5 Automatic Testing Guidelines
Your coursework should be developed using Git. We have created bare git repositories for each of you on a
department server. Whenever you push a commit to them, a test suite consisting of a set of public (already given to
you) and private test cases is run and then the results of the test run will be emailed to you. You can push your work
to the repository as many times as you like before the deadline. All pushes will be automatically rejected 5 working
days after the deadline. We will mark the last commit that you have pushed. We advise you to test access to your
repository as soon as possible and to push your final commit well before the deadline.

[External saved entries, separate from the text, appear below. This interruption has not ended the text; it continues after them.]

crystal; theory; remark; result
Bi on top of a-ZrO2; r2SCAN with HSE06 band edges; "a learned potential made the glass; doubtful"; hole Schottky barrier 3.555 eV
rhombohedral PrAlO3(0001)/hexagonal WS2(0001) stack; r2SCAN+rVV10 with HSE06 band edges; 4f levels left out; "E_v(PrAlO3) - E_v(WS2) -2.13 eV; E_c(PrAlO3) - E_c(WS2) 1.81 eV"
cubic CaF2(110)/cubic Rh(110); r2SCAN+rVV10; this method missed its lab check; zero-frequency relative permittivity of the film in the normal direction 6.93
Y3Cr on top of a-HfO2; r2SCAN with HSE06 band edges; "a learned potential made the glass; doubtful"; hole Schottky barrier 4.575 eV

Computed values

## Zr₃NbAl₂C₂ (P3m1, #156)
WC results
average DOS within approximately ±0.4 eV of the Fermi level: 0.403 states/eV per atom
First-principles data

crystal	space group	case	theory	remark	result	experiment
Ir₄YSr	F4̄3m, cubic	-	PET-MAD-S 1.6 (machine-learned potential)	-	Hill-averaged shear modulus G_H 54.94 GPa; Hill-averaged Young's modulus 148.6 GPa; stiffness matrix element C11 222.6 GPa; stiffness matrix element C12 140.0 GPa; stiffness matrix element C44 66.50 GPa; polycrystalline Poisson's ratio ν (Hill average) 0.352	-
KTlBa2Br6	R3	-	rev-vdW-DF2	-	theoretical smallest valence-to-conduction band gap at the same k-point 4.036 eV	-
Hg2ZnSSe2	Imm2	-	MACE-MPA-0 (machine-learned potential)	-	frequency of the lowest Γ-point optical mode (negative values denote imaginary frequencies) 27.20 1/cm	-
hcp nickel	P6₃/mmc, hexagonal	+4.5% shear strain between [1-100] and [11-20]	DFT (r2SCAN)	-	D(E) averaged from about 0.2 eV below to about 0.2 eV above E_F 1.519 states/eV per atom; Fermi velocity averaged over the Fermi surface 2.552 10⁵ m/s; spin polarization near E_F -81.05 %; max. atomic spin moment m_s 0.737 Bohr magnetons; E(ε) − E(0) 7.990 meV per atom; shear stress τ 5.386 GPa	unstrained Ni (Fm-3m): ordered moment = 0.6 μB (for Ni, reduced to saturation at 0 K)
Zr₂Se	P6₃/mmc, hexagonal	+1.5% biaxial strain in the (11-20) plane, other dimensions held	TPSS	-	D(E) averaged from about 0.2 eV below to about 0.2 eV above E_F 0.552 states/eV per atom	-
RbY2InS4	P-6m2	-1% biaxial strain in the (11-20) plane	HSE06+BSE	-	index of refraction n at a wavelength of 589 nm accounting for electron-hole attraction 2.813	-
Th₂P₂Se	P3̄m1, trigonal	-	LDA+SOC	-	mean atomic volume 25 Å^3/atom	-
La2GaTe	Cmcm	-	DFT (r2SCAN)	-	frequency of the lowest Γ-point optical mode (negative values denote imaginary frequencies) 38.87 1/cm	-
VZr₂N	Immm, orthorhombic	-	DFT-PBEsol	-	formation enthalpy -0.9 eV/atom	-
Ta8SiGe3	P422	-	hybrid DFT (HSE06)	-	bulk modulus 223 GPa	-
MoNbTi₂N₄	P6̄m2, hexagonal	-	DFT (r2SCAN)	-	D(E) averaged from about 0.2 eV below to about 0.2 eV above E_F 0.611 states/eV per atom	-
SnZn₂SiAs₄	I4̄2m, tetragonal	-	r2SCAN+SOC	doubtful	electron band mass 0.15 mₑ	-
DFT results

At the HSE06 level, the N_{O}–Al_{Y} pair in C-type Y2O3 shows a (3+/4+) thermodynamic transition level above the valence band edge of 1.21 eV, a (3+/4+) thermodynamic transition level below the conduction band edge of 4.45 eV, a (2+/3+) thermodynamic transition level above the valence band edge of 1.86 eV, a (2+/3+) thermodynamic transition level below the conduction band edge of 3.80 eV, a (0/2+) thermodynamic transition level above the valence band edge of 2.30 eV and a (0/2+) thermodynamic transition level below the conduction band edge of 3.36 eV. According to DD-RSH-CAM, Sn_{Bi} in Bi12SnO20 (space group I23, #197) has a (-/+) thermodynamic transition level above the valence band edge of 2.71 eV and a (-/+) thermodynamic transition level below the conduction band edge of 1.43 eV. At the HSE06 level, the N_{i}–C_{Si} pair in 4H-SiC (space group P63mc, #186) (remark: C_Si–N_i(+1) can rearrange into a lower defect; the host may rearrange around C_Si–N_i(+1); C_Si–N_i(0) can rearrange into a lower defect; C_Si–N_i can rearrange into a lower defect) shows a (0/+) thermodynamic transition level above the valence band edge of 1.50 eV and a (0/+) thermodynamic transition level below the conduction band edge of 1.64 eV. At the r2SCAN with HSE06 band edges level, Si vacancy in alpha-Si3N4 (space group P31c) (site 6c at 0.08 0.51 0) (remark: further charges may be stable) shows a (2-/-) thermodynamic transition level above the valence band edge of 2.25 eV, a (2-/-) thermodynamic transition level below the conduction band edge of 3.88 eV, a (3-/2-) thermodynamic transition level above the valence band edge of 3.56 eV, a (3-/2-) thermodynamic transition level below the conduction band edge of 2.57 eV, a (4-/3-) thermodynamic transition level above the valence band edge of 4.07 eV and a (4-/3-) thermodynamic transition level below the conduction band edge of 2.07 eV.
Calculated properties

SnZnCaSe4 (Aem2)
functional: DFT-PBEsol
harmonic average of the effective mass of holes over crystal directions: 1.838 m_e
r²SCAN gives hcp Fe (remark: doubtful) an average DOS within approximately ±0.2 eV of the Fermi level of 1.177 states/eV per atom, an average Fermi velocity of 3.800 10⁵ m/s, a Voigt–Reuss–Hill shear modulus of 197.4 GPa, a VRH Young's modulus of 491.3 GPa, an elastic stiffness constant C11 of 585.5 GPa and an elastic stiffness constant C12 of 196.2 GPa. Experiment gives Fe (Im-3m) a Young's modulus of 207 GPa (ingot iron). Experiment gives Fe (α, bcc, Im-3m) a shear modulus of 84 GPa.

Calculated properties

When In<sub>3</sub>Al<sub>3</sub>Sb<sub>2</sub>As<sub>4</sub> [P3m1] (under biaxial strain of -1% in the (11-20) plane) is calculated with PBEsol (remark: without LO-TO splitting), the highest optical phonon frequency at Γ is 367 cm^-1.
When Hf2Si2TeSe [P4mm] is calculated with PET-MAD-S 1.6 (machine-learned potential), the Hill shear modulus is 48.11 GPa, the Young's modulus (Voigt–Reuss–Hill average) is 111.5 GPa, the single-crystal elastic constant C11 is 197.4 GPa, the single-crystal elastic constant C12 is 50.93 GPa, the single-crystal elastic constant C13 is 26.42 GPa and the single-crystal elastic constant C33 is 38.97 GPa.
When CuIn [P63/mmc] (+1.5% uniaxial strain along [1-100]) is calculated with r2SCAN, the lowest ω<sub>opt</sub>(Γ) (< 0 if imaginary) is 102.0 cm^-1.
We ran PET-MAD-S 1.6 (machine-learned potential) on Cd<sub>3</sub>ZnO<sub>4</sub> [P-43m] and found that its cell volume per atom is 15 Å³ per atom.
When La<sub>2</sub>MnCoSi<sub>6</sub> [Amm2] is calculated with PBEsol (remark: doubtful: it relaxed to a cell whose proportions differ from the given one's by over 8%), the cell volume per atom is 17 Å³ per atom.
When Ga3AsBi2 [I-4m2] is calculated with r2SCAN, the calculated density is 6.764 g/cm^3, the avg. NN distance r<sub>NN</sub> is 2.626 Å, the cell parameter a is 4.326 Å, the c lattice constant is 18.42 Å and the mean Bi-site bond distance (CN = 4) is 2.710 Å.
We ran HISS on VAu7 [Fm-3m] and found that its lowest ω<sub>opt</sub>(Γ) (< 0 if imaginary) is 53.19 cm^-1.
We ran PET-OMat-S (machine-learned potential) on GdAgGa<sub>2</sub>Al [I-4m2] and found that its cell volume per atom is 20 Å³ per atom.
We ran HSE06 on Hf<sub>2</sub>Ti<sub>2</sub>CN<sub>3</sub> [Pmmm] and found that its calculated VBM–CBM gap is 0.0 eV.
When Ta<sub>3</sub>Au<sub>2</sub> [I4/mmm] is calculated with optB86b-vdW, the cell volume per atom is 18 Å³ per atom.
When SiSn [R-3m] (-0.5% [0001] uniaxial strain) is calculated with PBEsol, the N(E) within ~0.2 eV of E<sub>F</sub> is 0.261 states/eV per atom, the ⟨v<sub>F</sub>⟩ is 4.625 10⁵ m/s, the ΔE vs. the undeformed cell is 0.202 meV per atom and the uniaxial stress σ (positive in tension) is -0.492 GPa.
We ran rVV10 on ZrTi<sub>3</sub>Te<sub>8</sub> [R-3m] (-0.5% [1-100] uniaxial strain) and found that its ΔE vs. the undeformed cell is 0.071 meV per atom and its uniaxial stress σ (positive in tension) is -0.285 GPa.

5.1 SSH access to the Computer Science department
Ensure that you can SSH into the department before continuing. Run the following command:
ssh YOUR_CS_USERNAME@gitlab.cs.ucl.ac.uk
If you do not have access, you are probably using the wrong username: your CS username is different to your UCL
username (which you use to log in to Moodle, Portico etc.) Do not try to log in more than three times with an
incorrect username, as your IP address will be banned by the department. Please visit Tech Support on the 4th floor
of the Malet Place Engineering Building to figure out what your CS username is.
5.2 Pushing your work
Decompress the provided project.tar.gz, which gives you a directory project/ with the following
structure:
project/
src/
lib/
bin/
tests/
Initialise this directory into a git repository using git init. Add your UCL repository as a remote (the command
below is a single line):
git remote add origin YOUR_CS_USERNAME@gitlab.cs.ucl.ac.uk:/cs/student/
comp0012_lsa/YOUR_CS_USERNAME
7
Develop your lexer (i.e. Lexer.lex) and parser (i.e. Parser.cup) in the src/ subdirectory. Stage and commit
all your local changes using git add and git commit. Once your coursework is building and you are ready
to submit, create a text file called student.txt in the root of your repository with a single line containing your
student number, UCL email, and name, in this format:
12345678 Grace Hopper
You MUST provide the correct student number and UCL email address; otherwise, your submission will be rejected.
Next, stage and commit student.txt. At this point, your repository should contain at least the following files:
• student.txt
• src/SC.java
• src/Parser.cup
• src/Lexer.lex
Push your repository via git push origin master. If all goes well, you should receive an email from
"Compilerbot" after a few minutes, which contains your test scores. The server will reject submissions that do not
contain a student.txt file or other important files; if your push is rejected, read the error message.